Today I went to the funeral of a friend, someone I’ve only known for about 5 years, but who was one of those quality people who brightens the life of everyone he comes into contact with.

Ed lived just shy of 100 years. He saw 100 Christmases, 100 Halloweens, 100 summers and winters and falls. And up until a couple of weeks before his death, he was still driving his own car, still — IN INK — working crossword puzzles. A mere three days before he died, he was traveling country roads with a friend, riding and enjoying the warm springlike day, laughing and making bad puns.

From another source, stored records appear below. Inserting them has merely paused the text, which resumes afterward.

Computed values

Calculations on SrNi2Sn2 in P4/nmm with r2SCAN+rVV10, from the optical spectrum yield an ωp,intra of 4.48 eV.
Calculations on cubic SrPt6P2 in Pa-3, #205 with r2SCAN, from the optical spectrum yield an ωp,intra of 1.94 eV.
With r2SCAN, from the optical spectrum, we obtain for orthorhombic YNiIr2Si2 in Imma, #74 an ωp,intra of 2.92 eV.
Calculations on MgZr2N in R-3m with r2SCAN, from the optical spectrum yield an ωp,intra of 3.57 eV.
Calculations on orthorhombic Zr2PtSi2 in Immm, #71 with r2SCAN, from the optical spectrum yield an ωp,intra of 4.27 eV.
With r2SCAN, from the optical spectrum, we obtain for In11S16 in P-4m2 an ωp,intra of 1.91 eV.
Calculations on monoclinic RhZn6 in C2/c, #15 with r2SCAN, from the optical spectrum yield an ωp,intra of 5.33 eV.
Calculations on monoclinic Mn4FeGe in C2/m, #12 (wavelength: 633, thickness: 10) with r2SCAN, from the optical spectrum yield an ωp,intra of 2.38 eV.
Calculations on Ti4O5 in I4/m (wavelength: 633, thickness: 10) with r2SCAN, from the optical spectrum yield an ωp,intra of 4.62 eV.
With r2SCAN, from the optical spectrum, we obtain for monoclinic Y2AgAl3 in Cm, #8 an ωp,intra of 3.32 eV.
With r2SCAN, from the optical spectrum, we obtain for orthorhombic PrSn2 in Cmmm, #65 an ωp,intra of 3.16 eV.
With r2SCAN, from the optical spectrum, we obtain for rhombohedral Y4Bi3Te in R-3m, #166 an ωp,intra of 3.14 eV.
Simulation summary

When a neutral Ta vacancy (site 3 of 3) in Ta5WC6 (C2/m) (36-atom cell) is calculated with r²SCAN+SOC, the average DOS within approximately ±0.4 eV of the Fermi level is 0.253 states/eV per atom.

After the lengthy opening by a priest, his two sons stood up to speak, and one of the stories they told tickled me greatly, as it was both funny and warmly, completely ED:

In his early years as a math professor, Ed had a math-faculty friend who didn’t have a car. Ed readily volunteered to help out, giving him rides to and from work, day after day. One day as Ed and his wife Barbara were having dinner in a local diner, the guy happened in and saw them. “Ed! I just got a new car! I can start paying you back for how kind you’ve been over the past year. You have to let me give the two of you a ride home!” Ed and Barbara happily accepted the ride home, thanking the man warmly as he deposited them on their doorstep, waving as he drove out of sight.

After which, the two of them walked the mile or so back to the diner to pick up their own car.

It’s been a while since I’ve been to a religious memorial, and I had forgotten how utterly odd they are. It may be the ritualistic ceremony really does give comfort and peace to the friends and family of the departed, but they’re still, to an atheist, distinctly strange.

The opening I mentioned consisted of a retired priest / friend of the family welcoming everyone and asking all to be seated. He waved a program (there’s some more devout name for it, but it’s not coming to me at the moment), making sure everybody had one so they could follow the ceremony. The program is 15 pages long, and it consists of long sections to be read by the priest, but also included call-and-response sections where the priest reads one line and the celebrants read a line back to him, with lots of Glory to Thee-ing and Amen-ing and bowing-and-praying along the way.

It is 12 pages before the name of the deceased gets mentioned, which in this case was some 32 minutes into the ceremony. To my atheist ears, the entire show up until that time seemed to be an extended arm-twisting, moment-of-grief commercial for God.

Again, if it gives people comfort, I can’t knock it TOO much. And if that’s what Ed would have wanted, I’m entirely at peace with it.

But … when I did the memorial ceremony for my Cowboy Dad, the entire thing was about the man. Not only did I read his entirely non-religious eulogy, everybody at the event was invited to share stories and memories of him. There was a single Bible verse — “To everything there is a season” — read by one of his cowboy friends near the end, but most of the ceremony was meant to focus on the life and happy effects this tough, good man had had on all of us. The purpose of the event was to celebrate a man’s life, not to send a tidal wave of religiosity over the attendees.

I often wonder why African-Americans and Native Americans can be Christians, as the religion was so obviously used to bludgeon them into line, but I can appreciate that if you grow up with it and never examine any broader context, it feels good and right to you.

Looking around me at this funeral, I could see that THIS ceremony felt good and right to the people there with me. But it still put me in mind of, oh, a tiny little sandwich in the middle of a heaping platter of garnish, or that friend who does you a 5-minute favor, and then spends ten times as long telling you what a nice guy he is for doing you the favor. It was a lot of goddy STUFF and only a little of Ed, and I would much rather have heard more about Ed.